Controlling colours in Krita
Learn how to use different Krita Desktop Color Selectors and their settings to your advantage, as Katarzyna Oleska explains the basics
Katarzyna Oleska explains Color Selector basics.
To start painting in Krita you will first need a Color Selector with which to choose your colours. Krita offers a variety of them. You can turn them on and off from the top menu by clicking Settings>Dockers and choosing from the list.
Here are the ones you can work with: Advanced, Specific, Artistic and Small Color Selectors, as well as Color Sliders and Digital Color Mixers. Some of them, such as Advanced Color Selector, can be modified.

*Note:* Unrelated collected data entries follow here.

Properties predicted by machine learning for possibly hypothetical materials

With ML-r²SCANh, we obtain for K4CoIr3S8 in R-3m (remark: without LO-TO splitting) a highest Γ-point phonon frequency of 365 cm-1. Calculations on Ir2Pt4Au in C2/c with ML-r2SCAN yield a bulk modulus B0 of 266 GPa. Calculations on I_S in Cd4Te3S in Pmm2 with ML-HSE06 (remark: further charges may be stable) yield a transition level ε(0/-1) measured from the VBM of 1.6 eV. With ML-r2SCAN, we obtain for Lu on 3C-SiC(001) a specific interfacial energy of 0.7 J m⁻².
# Output of a DFT surrogate for possibly hypothetical materials (not simulated directly)

tetragonal ScCrCoRu (P4mm) was studied in ML-r²SCAN, where its interband ε2 (0.5 eV) equals 51. CdMgPdSn2 (P4/nmm) was studied in ML-r²SCAN, where its interband ε2 (0.5 eV) equals 75. monoclinic ordered MnZr0.5Ti0.5N2 (P2/m) was studied in ML-r²SCAN, where its interband ε2 (0.5 eV) equals 16.6. tetragonal Sr3In12NiAg12Sn2 (P4_2/nmc) was studied in ML-r²SCAN, where its interband ε2 (0.5 eV) equals 124. Within ML-r²SCAN, Sc3In4Ge (I4/mcm) is found to have an interband ε2 (0.5 eV) of 83. SrCaBa6 (Amm2) was studied in ML-r²SCAN, where its interband ε2 (0.5 eV) equals 52. Within ML-r²SCAN, orthorhombic La3Mg3ZrAl9 (Cmm2) is found to have an interband ε2 (0.5 eV) of 60. Within ML-r²SCAN, orthorhombic Mg6Si5Ga (Cmmm) is found to have an interband ε2 (0.5 eV) of 51. hexagonal La2AgAl3 (P6_3/mmc) was studied in ML-r²SCAN, where its interband ε2 (0.5 eV) equals 64. Within ML-r2SCAN+rVV10, monoclinic NbSnPd2S7 (P2/m) is found to have an interband ε2 (0.5 eV) of 12.5. tetragonal La5Sc4Pt4 (I4/m) was studied in ML-r²SCAN, where its interband ε2 (0.5 eV) equals 79. monoclinic ordered HfGe0.5Sn0.5 (P2_1/m) was studied in ML-r²SCAN, where its interband ε2 (0.5 eV) equals 64. tetragonal RhCu2Au (I4/mmm) was studied in ML-r²SCAN, where its interband ε2 (0.5 eV) equals 61. orthorhombic Y3Ag4Si4 (Immm) was studied in ML-r²SCAN, where its interband ε2 (0.5 eV) equals 28.9. orthorhombic Y3Cu2Al9 (Immm) was studied in ML-r²SCAN, where its interband ε2 (0.5 eV) equals 61. HfZr12Zn2Bi (Cmmm) was studied in ML-r²SCAN, where its interband ε2 (0.5 eV) equals 93.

Ga2MgIrO6 (space group P21/c) | ML-r2SCAN+U | elastic modulus c12 151 GPa
C6H5Cl2NO (space group P21/c) | ML-r2SCAN+rVV10 | elastic modulus c12 11 GPa
YAgSiS4 (space group P21/m) | ML-r²SCAN | elastic modulus c12 23 GPa
Si11H8O4 (space group I-4) | ML-r2SCAN+rVV10 | elastic modulus c12 15 GPa
La5Y10Ga3Ir6 (space group Fmmm) | ML-r²SCAN | elastic modulus c12 50 GPa
Tl4SiS4 (space group Cc) | ML-r2SCAN+rVV10 | elastic modulus c12 14 GPa
Sc6SiSe3S10 (space group Cmce) | ML-r2SCAN+rVV10 | elastic modulus c12 34 GPa
MnGe (space group P6/mmm) | ML-r²SCAN | elastic modulus c12 62 GPa
ZnMnIn5 (space group P4/mmm) | ML-r²SCAN | elastic modulus c12 35 GPa
Sr10CaLaMn12 (space group Cm) | ML-r²SCAN | elastic modulus c12 11 GPa
YAsN4 (space group P21/c) | ML-r²SCAN | elastic modulus c12 67 GPa
Ca2Cu17 (space group R-3m) | ML-r²SCAN | elastic modulus c12 86 GPa
Na3Fe2ScO9 (space group P-3m1) | ML-r2SCAN+U | elastic modulus c12 86 GPa
Sr2Ir2Pd3Sn (space group Cm) | ML-r²SCAN | elastic modulus c12 68 GPa
Chevrel phase ErMo6S8 | ML-r²SCAN | elastic modulus c12 57 GPa
NaBBr4 (space group P42/nmc) | ML-r²SCAN | elastic modulus c12 10 GPa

Output of a DFT surrogate for materials that may not exist (not first-principles results).

Cs3LaBr6 [C2/c] by ML-r²SCAN+rVV10 => effective mass (holes) 8.8 m₀
intermetallic Ni3In2Ga (10-12) [P6/mmm, no. 191] by ML-PBEsol => WF 4.41 eV
Cu2MgSiTeS3 [Cm, no. 8] by ML-r²SCAN+rVV10 => α_V/3 at 300 K 8.1 ppm/K
CdGa4P4S [R3m, no. 160], C substituting for P by ML-r²SCAN with HSE06 band edges (remark: further charges may be stable) => trap level E_t − E_v (0/1-) 0.05 eV
La2MoO5 (lanthanum molybdenum oxide) [Pm-3, no. 200] by ML-r²SCAN+rVV10 => κ_L (avg., isotopically pure, 300 K, r2SCAN-BTE) 5.0 W m-1 K-1
Sr3InMn2O9 (strontium indium manganese oxide) [P1, no. 1] by ML-r2SCAN => E_f -2.40 eV atom⁻¹
magnesium orthostannate (Mg2SnO4) [Pnma, no. 62], Al substituting for Sn, Δμ at the growth limit of lowest defect ΔH_f by ML-r²SCAN with HSE06 band edges (remark: further charges may be stable) => defect formation energy at mid-gap 1.09 eV
Ru(10-11)/monolayer PtS2 contact by ML-r²SCAN+rVV10 => energy per unit area to separate the interface into unrelaxed slabs 2.52 J m-2
CuHgPtO4 (copper mercury platinum oxide) [Imma, no. 74] by ML-r2SCAN => E_f -0.60 eV atom⁻¹
amorphous 62.6Ta2O5·37.4ZrO2 by ML-r²SCAN with HSE06's shift (remark: a learned potential made the glass; this method failed a lab check) => estimated Tauc bandgap E_g 4.70 eV
amorphous Ta56Si44 oxynitride with 11% N by ML-r2SCAN (remark: a learned potential made the glass) => formation energy -2.68 eV atom⁻¹
crystalline Mo3NbN4 on an amorphous Al2O3 substrate, interfacial oxygen 7 nm⁻² by ML-r2SCAN (remark: a learned potential made the glass) => work per unit area to separate the interface without relaxation 2.97 J m-2
TaV2/BP(001) by ML-r²SCAN with HSE06 band edges (remark: this method failed a lab check) => Schottky barrier height for electrons 0.95 eV
zinc chloride (ZnCl2) [R-3m, no. 166] by ML-PBEsol+U => static relative permittivity 8.2
Y dissolved in Cu at 850 K by ML-r2SCAN => grain-boundary segregation free energy ΔG_seg -1.40 eV
ordered TiSn0.25Si0.75 [P21/m, no. 11], Si diffusion via vacancies, path: the easiest by ML-r²SCAN on a learned potential's paths => activation barrier for hopping 0.92 eV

formula	symmetry	theory	vibrational free energy (600 K) [meV/atom]
Ca4Mn12Bi7Te	Amm2	ML-DFT (r2SCAN)	-209
monoclinic B8H12Br4	No. 14	ML-r2SCAN+rVV10	90
thiospinel CuHf2S4	-	ML-DFT (r2SCAN)	-136
monoclinic BiV2BP2H10	No. 11	ML-r2SCAN+U	86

Crystal & Theory & Interface energy [J m-2] \\
\hline
Gd3Si5 on ZnSe(110) & ML-r2SCAN & -0.61 \\
YNi5 on InP(001) & ML-r2SCAN & -0.62 \\
Zr2Ni on O-terminated diamond(001) & ML-r2SCAN & -5.90 \\
Ba on β-Ga2O3(100) & ML-r2SCAN & -4.15 \\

compound  symmetry  functional  bandgap difference (lowest direct − fundamental, DD-r2SCANH) [eV]
Cs2S  Pnma  ML-DD-r²SCANH with spin-orbit coupling  0.017
O$_5$TiY$_2$  C2, no. 5  ML-DD-r²SCANH  0.082
AgCsGeTe$_4$  P-1, no. 2  ML-DD-r²SCANH with spin-orbit coupling  0.114
K$_2$MgS$_6$Sn$_2$  C2/m, no. 12  ML-DD-r²SCANH with spin-orbit coupling  0.274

The more advanced settings may seem like they’re unnecessary at first. But they may change the painting experience once you understand them and very soon you’ll learn which of the settings suit your artistic needs best.
1 Advanced Color Selector
The outside circle enables you to choose the Hue (colour). Meanwhile, the triangle in the middle shows the mixture of three colours situated at its vertices: white, black and the chosen hue (50 per cent lightness and 100 per cent saturation). At the bottom a Shade Selector suggests different colour options for the recently chosen colour, while on the right you can see your Color History.
2 Pop-up Selector
When you click the right mouse button or one of your pen buttons (by the way, you’ll need to assign this action to your pen button if it’s not yet assigned to it), a pop-up Selector will automatically appear in front of you. This pop-up Selector contains a Color Selector surrounded by Color History, as well as a Brushes Collection from a selected Brush Presets Tag, which appears in the drop-down menu.
3 Small Color Selectors
You can also use smaller Color Selectors. Specifically these are: Small Color Selector, Specific Color Selector and Color Sliders, operating on Hue, Saturation and Lightness variables among others (you can choose your variables in the Advanced Color Selection Settings – see information in point E on the right). All of these take up less space, but at the same time can make choosing colours harder.